Published July 24, 2009, 08:16 AM

Kids use birthday bash for food drive

Ella Brill loves sparkly costumes, princesses and ponies. Her brother Jake likes Legos, Nerf guns and Spider Man.

By: Maria Lockwood, Superior Telegram

Ella Brill loves sparkly costumes, princesses and ponies. Her brother Jake likes Legos, Nerf guns and Spider Man. The two share a combined birthday bash every July. This year, however, they will use it to fight hunger.

When friends gather in Maple Saturday for the Brills’ “Spooktacular Boo-Day” party – Ella just turned 6, Jake will be 8 – they won’t bring gifts in bright wrapping paper. Instead, they’ll provide cans of vegetables, boxes of pasta and bags of rice for the Rural Care & Share Food Shelf.

“My present would be the gift of giving,” Jake said.

The food shelf donation was suggested by their mother, Becky Brill.

“We all need to, at some point, help each other out,” she said.

The youngsters have embraced the concept.

“I was awesome with no gifts,” Jake said, pointing out that they will still get Christmas presents.

Last year’s combined baseball and princess birthday party at the Maple Park was the tipping point for Brill. Jake and Ella had so many presents they couldn’t keep track of who to send thank you notes to.

“I felt it was hard for the kids to appreciate it,” Brill said. So this year, they’re feeding the hungry instead. On every invitation, they asked for no gifts, just food items.

“Both kids were thrilled with it,” she said.

When she first looked for an organization to donate to, all Brill could find were Superior food shelves. A little Internet digging turned up the Rural Care & Share Food Shelf, which serves clients in the Maple School District. A visit to the site at Peace Lutheran Church in Poplar was an eye-opener for the entire family.

A room was piled high with pallets of food. The stacks were “taller than my mom,” Ella said.

“What happens to all that every month?” Brill asked her children.

“It disappears,” Ella said.

This month alone, the Rural Care & Share Food Shelf served 77 families at the Poplar church and another 45 families picked up food at a satellite site at St. Michael Church in Iron River, according to volunteer Bette Hanson.

The need has been growing, she said.

The children were surprised by the food they saw. There were no chips or candy, just essentials like canned tuna, dry cereal and navy beans.

“There was a lot of peanut butter,” Jake said.

The food shelf even provides an extra birthday bag with a cake mix, candles and balloons to families with a birthday to celebrate that month, he said.

Greg Gullicksrud, pastor of Peace Lutheran, showed the family around the site.

“I think this is a much larger story,” he said of the children’s generosity. “We’re seeing a value shift in our society.”

And Jake and Ella Brill are on the leading edge.

“What’s going to give the most satisfaction to Becky’s kids?” Gullicksrud asked. “A plastic toy like other plastic toys that will pile up in the garage or knowing they helped people who were hungry?”

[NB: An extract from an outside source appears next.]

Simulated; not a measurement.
{"formula": "CsRb2SiF7", "space_group": "P4/mbm", "property": "phonon spectrum", "method": {"name": "harmonic phonons by finite displacements in r²SCAN", "program": "The DFT code for the forces and phonopy 4.13 for the interpolation, with our own scripts for the force constants and sums", "known_error": "In our tests of r²SCAN on insulators without moments, the highest optical frequency at Γ, without any longitudinal shift, was typically 1.3% from the measured one (91 crystals) and the entropy at 298 K 1.2% (62), with nine in ten within about 6 and 4%, but one soft polar mode was 30% too low."}, "notes": ["The force constants are from frozen waves at 6 distinct wavevectors, on a superlattice that is at least 11 Å across.", "The LO–TO splitting is from Born charges and ε∞ found by perturbation theory with r²SCAN.", "The optical frequencies at Γ are without the shift of the longitudinal modes.", "The sums over the modes are given whether or not the crystal survives to each temperature, and leave out anharmonicity and thermal expansion.", "An instability between the calculated wavevectors could be missed, as could a weak one to a uniform strain.", "The Debye temperature is that of a Debye spectrum with the same mean frequency, and can lie far from the usual one, which rests on the sound waves.", "The dispersion's lines are in the reciprocal axes of the conventional cell, and run from Γ up to the wave that doubles the primitive cell. A point with * is interpolated, which is least sure for the lowest branches, and can make a real mode imaginary. At ζ = 0 the longitudinal modes have their shift for that direction.", "The remaining notes are on the crystal's structure and ground state.", "The gap of a halide in r²SCAN is typically 25 to 35% too narrow, by our tests."], "values": {"has_imaginary_modes": false, "highest_frequency_cm-1": 786, "optical_frequencies_at_gamma_cm-1": [52, 52, 54, 56, 64, 66, 66, 67, 68, 68, 77, 77, 79, 84, 84, 93, 96, 96, 96, 96, 98, 98, 105, 109, 113, 113, 119, 123, 123, 158, 158, 168, 168, 257, 258, 263, 263, 266, 272, 388, 390, 395, 395, 396, 404, 468, 468, 469, 469, 472, 472, 478, 479, 483, 498, 650, 650, 708, 708, 709, 709, 759, 759], "highest_longitudinal_frequency_at_gamma_cm-1": 781, "frequencies_at_zone_boundary_cm-1": {"M": [26, 26, 49, 49, 52, 52, 53, 53, 68, 68, 68, 68, 69, 69, 76, 76, 84, 84, 91, 91, 98, 98, 103, 103, 104, 104, 113, 113, 124, 124, 125, 125, 168, 168, 172, 172, 257, 257, 264, 264, 269, 269, 390, 390, 395, 395, 396, 396, 469, 469, 470, 470, 478, 478, 478, 478, 492, 492, 650, 650, 708, 708, 712, 712, 786, 786], "A": [34, 34, 56, 56, 59, 59, 67, 67, 69, 69, 73, 73, 77, 77, 77, 77, 88, 88, 96, 96, 102, 102, 104, 104, 104, 104, 110, 110, 113, 113, 124, 124, 163, 163, 211, 211, 258, 258, 263, 263, 272, 272, 385, 385, 395, 395, 399, 399, 469, 469, 475, 475, 483, 483, 485, 485, 485, 485, 649, 649, 701, 701, 738, 738, 761, 761], "X": [38, 38, 39, 39, 50, 50, 62, 62, 64, 64, 69, 69, 71, 71, 76, 76, 83, 83, 94, 94, 94, 94, 100, 100, 101, 101, 114, 114, 115, 115, 140, 140, 168, 168, 168, 168, 257, 257, 263, 263, 269, 269, 390, 390, 395, 395, 398, 398, 468, 468, 469, 469, 477, 477, 478, 478, 491, 491, 650, 650, 708, 708, 727, 727, 772, 772], "Z": [44, 44, 55, 55, 56, 57, 57, 57, 67, 67, 73, 77, 77, 78, 81, 89, 89, 89, 94, 94, 94, 96, 96, 96, 105, 105, 115, 115, 118, 121, 125, 125, 155, 155, 208, 225, 257, 258, 262, 262, 269, 274, 384, 389, 396, 399, 399, 404, 468, 468, 470, 470, 481, 482, 482, 486, 486, 494, 649, 650, 699, 699, 721, 749, 749, 772], "R": [47, 47, 52, 52, 56, 56, 59, 59, 69, 69, 73, 73, 78, 78, 86, 86, 91, 91, 93, 93, 96, 96, 99, 99, 105, 105, 110, 110, 113, 113, 140, 140, 150, 150, 213, 213, 258, 258, 262, 262, 272, 272, 386, 386, 398, 398, 400, 400, 468, 468, 471, 471, 477, 477, 487, 487, 491, 491, 649, 649, 706, 706, 741, 741, 751, 751]}, "dispersion_cm-1": {"(ζ, 0, 0)": {"ζ = 0": [0, 0, 0, 52, 54, 54, 56, 64, 66, 66, 67, 68, 68, 77, 79, 81, 84, 84, 93, 96, 96, 96, 98, 98, 100, 105, 109, 113, 116, 119, 123, 155, 158, 167, 168, 179, 257, 258, 263, 263, 266, 272, 388, 390, 395, 395, 396, 404, 468, 469, 469, 471, 472, 478, 479, 479, 483, 498, 650, 650, 708, 708, 709, 744, 759, 781], "ζ = 1/4*": [21, 21, 33, 49, 51, 52, 57, 63, 63, 65, 67, 69, 70, 75, 77, 83, 83, 87, 88, 95, 95, 97, 100, 100, 100, 103, 109, 114, 116, 118, 128, 151, 161, 168, 168, 175, 257, 258, 263, 263, 267, 271, 388, 390, 395, 395, 397, 402, 469, 469, 469, 469, 474, 478, 478, 479, 486, 496, 650, 650, 708, 708, 714, 739, 763, 778], "ζ = 1/2": [38, 38, 39, 39, 50, 50, 62, 62, 64, 64, 69, 69, 71, 71, 76, 76, 83, 83, 94, 94, 94, 94, 100, 100, 101, 101, 114, 114, 115, 115, 140, 140, 168, 168, 168, 168, 257, 257, 263, 263, 269, 269, 390, 390, 395, 395, 398, 398, 468, 468, 469, 469, 477, 477, 478, 478, 491, 491, 650, 650, 708, 708, 727, 727, 772, 772]}, "(ζ, ζ, 0)": {"ζ = 0": [0, 0, 0, 52, 54, 54, 56, 64, 66, 66, 67, 68, 68, 77, 79, 81, 84, 84, 93, 96, 96, 96, 98, 98, 100, 105, 109, 113, 116, 119, 123, 155, 158, 167, 168, 179, 257, 258, 263, 263, 266, 272, 388, 390, 395, 395, 396, 404, 468, 469, 469, 471, 472, 478, 479, 479, 483, 498, 650, 650, 708, 708, 709, 744, 759, 781], "ζ = 1/4*": [20, 29, 41, 48, 51, 53, 56, 59, 62, 65, 68, 68, 71, 72, 74, 83, 84, 86, 90, 94, 94, 97, 99, 99, 103, 105, 110, 114, 117, 122, 124, 146, 164, 168, 168, 175, 257, 258, 263, 263, 268, 271, 389, 390, 395, 395, 396, 400, 469, 469, 469, 470, 475, 478, 478, 479, 487, 495, 650, 650, 708, 708, 710, 731, 772, 782], "ζ = 1/2": [26, 26, 49, 49, 52, 52, 53, 53, 68, 68, 68, 68, 69, 69, 76, 76, 84, 84, 91, 91, 98, 98, 103, 103, 104, 104, 113, 113, 124, 124, 125, 125, 168, 168, 172, 172, 257, 257, 264, 264, 269, 269, 390, 390, 395, 395, 396, 396, 469, 469, 470, 470, 478, 478, 478, 478, 492, 492, 650, 650, 708, 708, 712, 712, 786, 786]}, "(0, 0, ζ)": {"ζ = 0": [0, 0, 0, 52, 52, 54, 56, 66, 66, 66, 67, 68, 68, 77, 77, 79, 84, 84, 93, 96, 96, 96, 96, 98, 98, 105, 109, 113, 113, 123, 123, 135, 158, 158, 168, 219, 257, 258, 263, 263, 266, 272, 388, 390, 395, 395, 396, 404, 468, 468, 469, 469, 472, 472, 478, 483, 486, 498, 650, 650, 708, 709, 709, 759, 759, 766], "ζ = 1/4*": [28, 28, 53, 54, 54, 57, 58, 61, 61, 71, 71, 73, 75, 77, 77, 86, 86, 86, 91, 91, 93, 96, 97, 100, 101, 101, 113, 113, 114, 124, 124, 132, 156, 156, 189, 221, 257, 258, 262, 262, 268, 273, 386, 390, 396, 397, 397, 404, 468, 468, 471, 471, 476, 476, 482, 482, 486, 496, 649, 650, 704, 704, 715, 754, 754, 769], "ζ = 1/2": [44, 44, 55, 55, 56, 57, 57, 57, 67, 67, 73, 77, 77, 78, 81, 89, 89, 89, 94, 94, 94, 96, 96, 96, 105, 105, 115, 115, 118, 121, 125, 125, 155, 155, 208, 225, 257, 258, 262, 262, 269, 274, 384, 389, 396, 399, 399, 404, 468, 468, 470, 470, 481, 482, 482, 486, 486, 494, 649, 650, 699, 699, 721, 749, 749, 772]}}, "density_of_states": {"bin_width_cm-1": 40, "percent_of_modes": [3, 20, 23, 5, 3, 1, 9, 0, 0, 9, 1, 9, 6, 0, 0, 0, 3, 4, 3, 2]}, "mean_frequency_cm-1": 270, "mean_frequency_by_element_cm-1": {"Cs": 64, "Rb": 83, "Si": 562, "F": 311}, "debye_temperature_of_the_mean_frequency_K": 517, "widest_gap_cm-1": 151, "branch_groups": [{"branches": 36, "range_cm-1": [0, 225], "kinetic_energy_percent": {"F": 47, "Rb": 33, "Cs": 17}}, {"branches": 6, "range_cm-1": [257, 274], "kinetic_energy_percent": {"F": 100}}, {"branches": 6, "range_cm-1": [384, 404], "kinetic_energy_percent": {"F": 100}}, {"branches": 10, "range_cm-1": [468, 498], "kinetic_energy_percent": {"F": 90, "Si": 10}}, {"branches": 2, "range_cm-1": [649, 650], "kinetic_energy_percent": {"F": 100}}, {"branches": 6, "range_cm-1": [699, 786], "kinetic_energy_percent": {"Si": 63, "F": 37}}], "zero_point_energy_meV_per_atom": 50.2, "vibrational_free_energy_meV_per_atom": {"50 K": 49, "100 K": 45, "200 K": 26, "298 K": -1, "600 K": -123, "1000 K": -342}, "vibrational_entropy_J_per_K_mol_atoms": {"50 K": 5.0, "100 K": 12.2, "200 K": 22.8, "298 K": 30.5, "600 K": 46.2, "1000 K": 58.5}, "isochoric_heat_capacity_J_per_K_mol_atoms": {"50 K": 8.0, "100 K": 12.8, "200 K": 17.9, "298 K": 20.7, "600 K": 23.6, "1000 K": 24.4}, "isochoric_specific_heat_at_298_K_J_per_g_K": 0.49, "mean_on_site_force_constant_N_per_m": {"Cs": 38, "Rb": 38, "Si": 630, "F": 151}, "rms_displacement_along_one_axis_at_298_K_Å": {"Cs": 0.146, "Rb": 0.134, "Si": 0.107, "F": 0.152}, "rms_displacement_along_one_axis_at_0_K_Å": {"Cs": 0.048, "Rb": 0.052, "Si": 0.047, "F": 0.071}, "rms_displacement_by_axis_at_298_K_Å": {"Cs": {"c": 0.128, "perpendicular to c": 0.154}, "Rb": {"c": 0.124, "perpendicular to c": 0.139}, "Si": {"c": 0.102, "perpendicular to c": 0.109}, "F": {"c": 0.144, "perpendicular to c": 0.156}}}, "structure": {"cell": {"a": 8.031, "c": 5.859}, "sites": [["Cs", "2a", 0, 0, 0], ["Rb", "4h", 0.1935, 0.6935, 0.5], ["Si", "2d", 0, 0.5, 0], ["F", "2b", 0, 0, 0.5], ["F", "4g", 0.1488, 0.6488, 0], ["F", "8k", 0.3948, 0.8948, 0.2068]], "relaxed_in": "r²SCAN", "starting_structure": "a measured one from the Crystallography Open Database"}, "ground_state": {"method": "r²SCAN", "program": "dft", "energy_above_hull_meV_per_atom": 0, "magnetic_order": "none"}, "notes_on_the_results": {"notes": ["The zone's boundary is listed only where a wave doubles the cell. The softest mode there has 65% of its kinetic energy on Cs, 24% on F and 11% on Rb, and moves the atoms mostly perpendicular to c. Cs moves furthest."]}, "run_times": {"this_property": ["r²SCAN single point, 15 runs (22 atoms, 32 k-points): 14 to 23 s each on 4 vCPUs (AMD EPYC), summing to 5.3 min.", "r²SCAN single point, 38 runs (44 atoms, 16 k-points): 13 to 22 s each on 16 vCPUs (AMD EPYC), summing to 11 min.", "r²SCAN DFPT permittivity and Born charges with their ground state (22 atoms, 24 k-points, further k-points of its own for the field's response): 14 s on 16 vCPUs (AMD EPYC).", "phonopy, phonon spectrum and thermal properties from given force constants (22 atoms): 3 s on 4 vCPUs (AMD EPYC).", "phonopy, phonon density of states from given force constants (22 atoms): 2 s on 4 vCPUs (AMD EPYC).", "phonopy, phonon dispersion from given force constants (22 atoms): 1 s on 4 vCPUs (AMD EPYC).", "Together these used 3.4 vCPU-hours."]}}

The food shelf has a steady supply of donations from its 13 member churches and community support, including about two tons of food that was donated during the May postal carrier food drive.

“Even if the food shelf has enough money, it’s more important they teach children to share,” Gullicksrud said. “That’s the important lesson here.”

After months of decorating to turn the garage into a haunted maze, the children are excited to don Halloween costumes, turn on the fog machine and enjoy time with their friends. They are hoping for bad weather – rain, hail or maybe tarantulas falling from the sky.

“The creepier the better,” Jake said.

Along with the precipitation, they expect a deluge of food.

Jake said he was hoping to rake in 15 pounds of food. His mother smiled, saying they are actually hoping for 15 bags.

Because the food shelf serves more than 100 families, Jake and Ella sent out 100 invitations to classmates, teammates and family members. Even if some choose not to attend, Brill hopes they remember the food shelf.

“It’s important for them to realize the need in the area,” she said. “I had no idea so many families used the food shelf.”

Jake agreed.

“Donate as much time as you can and help people,” he said.

The food shelf distributes food from 9-11 a.m. the third Saturday of each month at Peace Lutheran Church in Poplar, 9523 E. Highway 2, or St. Michael Church in Iron River, 68105 S. George St. Anyone in the school district is welcome to stop by the sites during that time to find out if they qualify.

“I think we could be helping more people than we are,” Hanson said. “The (income) limits are pretty high.”